Thursday, June 18, 2009

Right-Wing Violence Will Continue, And Fox News Will Have to Answer For It

FROM:


By Eric Boehlert, Media Matters for America. Posted June 10, 2009.


Agitators like O'Reilly and Beck traffic in incendiary rhetoric and it's pretty obvious where it's leading to.

If Fox News is going to continue to traffic in hateful, vigilante-style rhetoric, then folks at Fox News, as well as their apologists in the GOP Noise Machine, are going to have to come up with better talking points to spin away the consequences of the right-wing madness they're so eager to incite.

They need a better line of defense because the one they trotted out in the wake of the right-wing assassination of abortion provider Dr. George Tiller was wholly unconvincing.

It was just as feeble as the defense Fox News' Glenn Beck tried to employ in May to distance himself from the accused right-wing cop killer in Pittsburgh who seemed to mimic Beck's language about how President Obama was coming to take away everyone's guns.

The Fox News crew is going to need better talking points because I fear the violence -- the bouts of right-wing domestic terrorism -- are likely to continue. As long as Fox News and the Noise Machine refuse to back off the incendiary language that they're actively mainstreaming, the political violence, visible just months into Obama's historic first term, may have only begun.

Note that during a jailhouse interview, Tiller's suspected killer claimed that similar assassination plots against abortion providers are already being planned.

And please note what you did not hear from virtually anyone on the far right who addressed the Tiller story last week. Yes, they tried furiously to distance Bill O'Reilly from the controversy or suggest there was nothing problematic with the "baby killer" rhetoric he used. But what you did not hear was anyone condemn, or even take issue with, O'Reilly's on-air crusade.

Why the silence? Because militia-style vigilante rhetoric has become a cornerstone of the conservative media movement in America, and it's now proudly championed by Fox News on a nearly hourly basis.

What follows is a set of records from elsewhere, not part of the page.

Crystal & Space group & Method & Result \\
\hline
CsAs2Se3 & Pnma & r²SCAN+rVV10 & mean Cs Bader volume 38.3 Å3; mean As Bader volume 22.9 Å3; mean Se Bader volume 32.9 Å3 \\
LiU$_{3}$O$_{8}$ & Amm2, orthorhombic & r²SCAN+U & mean Li Bader volume 3.0 Å3; mean U Bader volume 15.4 Å3; mean O Bader volume 15.3 Å3 \\
C13H8I2O & Ccc2 & r²SCAN+rVV10 & mean C Bader volume 10.5 Å3; mean H Bader volume 5.9 Å3; mean O Bader volume 17.4 Å3; mean I Bader volume 47.8 Å3 \\
C$_{2}$H$_{8}$CdN$_{4}$O$_{8}$Re$_{2}$S$_{2}$ & P2$_{1}$/c, monoclinic & r²SCAN+rVV10 & mean S Bader volume 29.2 Å3 \\
Ca$_{2}$AlGe & Amm2, orthorhombic & r2SCAN & mean Ca Bader volume 16.0 Å3; mean Al Bader volume 31.3 Å3; mean Ge Bader volume 42.1 Å3 \\
half-Heusler YNiBi & - & r2SCAN & mean Y Bader volume 16.1 Å3; mean Ni Bader volume 18.2 Å3; mean Bi Bader volume 32.8 Å3 \\
Ta$_{3}$W & P2/m, monoclinic & r2SCAN & mean Ta Bader volume 16.7 Å3; mean W Bader volume 19.6 Å3 \\
Sr$_{3}$InCrO$_{6}$ & R$\bar{3}$c, rhombohedral & r²SCAN+U & mean Sr Bader volume 16.1 Å3; mean In Bader volume 13.2 Å3; mean Cr Bader volume 7.6 Å3; mean O Bader volume 13.8 Å3 \\
Tb$_{2}$Ti$_{2}$O$_{5}$S$_{2}$ & I4/mmm, tetragonal & r2SCAN & mean Tb Bader volume 13.9 Å3; mean Ti Bader volume 7.3 Å3; mean O Bader volume 14.4 Å3; mean S Bader volume 23.3 Å3 \\
LaIr6Ge6 & P6/mmm & r2SCAN & mean La Bader volume 18.9 Å3; mean Ir Bader volume 18.3 Å3; mean Ge Bader volume 14.1 Å3 \\
Mg2Ir3Zn3 & Amm2 & r2SCAN & mean Mg Bader volume 5.6 Å3; mean Ir Bader volume 24.0 Å3; mean Zn Bader volume 11.9 Å3 \\
K$_{2}$LaAcO$_{4}$ & P2/m, monoclinic & r2SCAN & mean K Bader volume 20.4 Å3; mean La Bader volume 19.7 Å3; mean Ac Bader volume 22.6 Å3; mean O Bader volume 18.0 Å3 \\
Ta$_{4}$Ru$_{5}$Al & P4/mmm, tetragonal & r2SCAN & mean Ta Bader volume 13.2 Å3; mean Ru Bader volume 18.8 Å3; mean Al Bader volume 5.8 Å3 \\
ZrTiCo$_{11}$ & Imm2, orthorhombic & r2SCAN & mean Zr Bader volume 13.7 Å3; mean Ti Bader volume 9.5 Å3; mean Co Bader volume 12.2 Å3 \\
Na$_{2}$Ca$_{2}$NpO$_{6}$ & C2/m, monoclinic & r²SCAN+U & mean Na Bader volume 8.9 Å3; mean Ca Bader volume 12.0 Å3; mean Np Bader volume 14.2 Å3; mean O Bader volume 17.8 Å3 \\
kambaldaite (NaNi$_{4}$(CO$_{3}$)$_{3}$(OH)$_{3}$·3H$_{2}$O) & - & r²SCAN+U+rVV10 & mean Na Bader volume 7.7 Å3; mean Ni Bader volume 8.9 Å3; mean H Bader volume 1.9 Å3; mean C Bader volume 3.4 Å3; mean O Bader volume 13.7 Å3 \\
FeAsSe & P2$_{1}$, monoclinic & r2SCAN & mean Fe Bader volume 10.5 Å3; mean As Bader volume 17.7 Å3; mean Se Bader volume 19.1 Å3 \\
Cs3AuS & Pnma & r²SCAN+rVV10 & mean Cs Bader volume 40.0 Å3; mean Au Bader volume 47.3 Å3; mean S Bader volume 42.9 Å3 \\
LiTlZnCl$_{4}$ & P2$_{1}$/m, monoclinic & r²SCAN+rVV10 & mean Li Bader volume 3.8 Å3; mean Tl Bader volume 30.8 Å3; mean Zn Bader volume 12.0 Å3; mean Cl Bader volume 30.7 Å3 \\
bismuth pentafluoride (BiF$_{5}$) & C2/c, monoclinic & r²SCAN+rVV10 & mean Bi Bader volume 12.0 Å3; mean F Bader volume 15.4 Å3 \\
Ni$_{7}$Rh & Fm$\bar{3}$m, cubic & r2SCAN & mean Ni Bader volume 10.6 Å3; mean Rh Bader volume 14.1 Å3 \\
La3Co2In7 & Cmmm & r2SCAN & mean La Bader volume 24.6 Å3; mean Co Bader volume 18.5 Å3; mean In Bader volume 27.5 Å3 \\
SrCeScO4 & Cmc21 & r²SCAN+U & mean Sr Bader volume 16.6 Å3; mean Ce Bader volume 18.8 Å3; mean Sc Bader volume 8.0 Å3; mean O Bader volume 14.7 Å3 \\
Hf$_{3}$TaN & Pmn2$_{1}$, orthorhombic & r2SCAN & mean Hf Bader volume 16.8 Å3; mean Ta Bader volume 26.5 Å3; mean N Bader volume 11.0 Å3 \\
FeNiZn$_{2}$ & P4/mmm, tetragonal & r2SCAN & mean Fe Bader volume 12.6 Å3; mean Ni Bader volume 11.9 Å3; mean Zn Bader volume 12.0 Å3 \\
CsMnSb & P4/nmm, tetragonal & r²SCAN+rVV10 & mean Cs Bader volume 39.3 Å3; mean Mn Bader volume 17.1 Å3; mean Sb Bader volume 43.1 Å3 \\
C$_{28}$H$_{46}$Ni & P$\bar{1}$, triclinic & r²SCAN+rVV10 & mean Ni Bader volume 11.7 Å3; mean C Bader volume 9.1 Å3; mean H Bader volume 7.0 Å3 \\
RbZn$_{2}$InCl$_{6}$ & C2/c, monoclinic & r²SCAN+rVV10 & mean Rb Bader volume 27.1 Å3; mean Zn Bader volume 12.4 Å3; mean In Bader volume 31.6 Å3; mean Cl Bader volume 32.0 Å3 \\
α-gallium germanium telluride & - & r²SCAN+rVV10 & mean Ga Bader volume 18.6 Å3; mean Ge Bader volume 24.0 Å3; mean Te Bader volume 40.4 Å3 \\
Mg$_{5}$Al$_{2}$Sb$_{6}$ & Pbam, orthorhombic & r²SCAN+rVV10 & mean Mg Bader volume 7.4 Å3; mean Al Bader volume 10.1 Å3; mean Sb Bader volume 46.0 Å3 \\
CaLa$_{12}$Ni$_{6}$ & Im$\bar{3}$, cubic & r2SCAN & mean Ca Bader volume 23.6 Å3; mean La Bader volume 32.6 Å3; mean Ni Bader volume 23.5 Å3 \\
Zr$_{2}$Cr$_{3}$Ru & Cmcm, orthorhombic & r2SCAN & mean Zr Bader volume 15.1 Å3; mean Cr Bader volume 15.0 Å3; mean Ru Bader volume 22.6 Å3 \\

The fact is, I couldn't find a single prominent voice within the GOP Noise Machine who even hinted that O'Reilly's relentless attacks on Tiller were in any way off the mark or, in light of the vigilante Kansas church killing, needed to be reconsidered, that they should have been dialed down. And that's why the ugliness has only begun.

The unconvincing right-wing defense in the wake of the Tiller assassination last week was twofold, with the second layer even thinner than the first. The first was that when conservatives were hounding and demonizing Tiller for years, they were merely debating the issue of abortion. And surely nobody in America opposes a healthy debate, right? Nobody opposes "sharp political disagreement," as Michelle Malkin sugarcoated the Tiller attack, right?

Second, Noise Machine leaders claimed that liberal commentators do exactly what O'Reilly and Beck have been accused of: using violent political hate language that puts people's lives in danger. That claim has been made over and over, yet conservatives can't actually produce any proof -- can't find any hateful liberal quotes -- to buttress the claim.

That's because both talking points are complete fabrications.

First, the idea that O'Reilly and company simply debated Tiller's work is laughable. O'Reilly's never been interested in any kind of back-and-forth about the abortion issue. He just rants and demonizes the other side. And in the case of Tiller, O'Reilly portrayed him as a lawless executioner. As Mary Alice Carr, vice president of communications for NARAL Pro-Choice New York, wrote in a recent op-ed for The Washington Post, "O'Reilly knew that people wanted Tiller dead, and he knew full well that many of those people were avid viewers of his show. Still, he fanned the flames."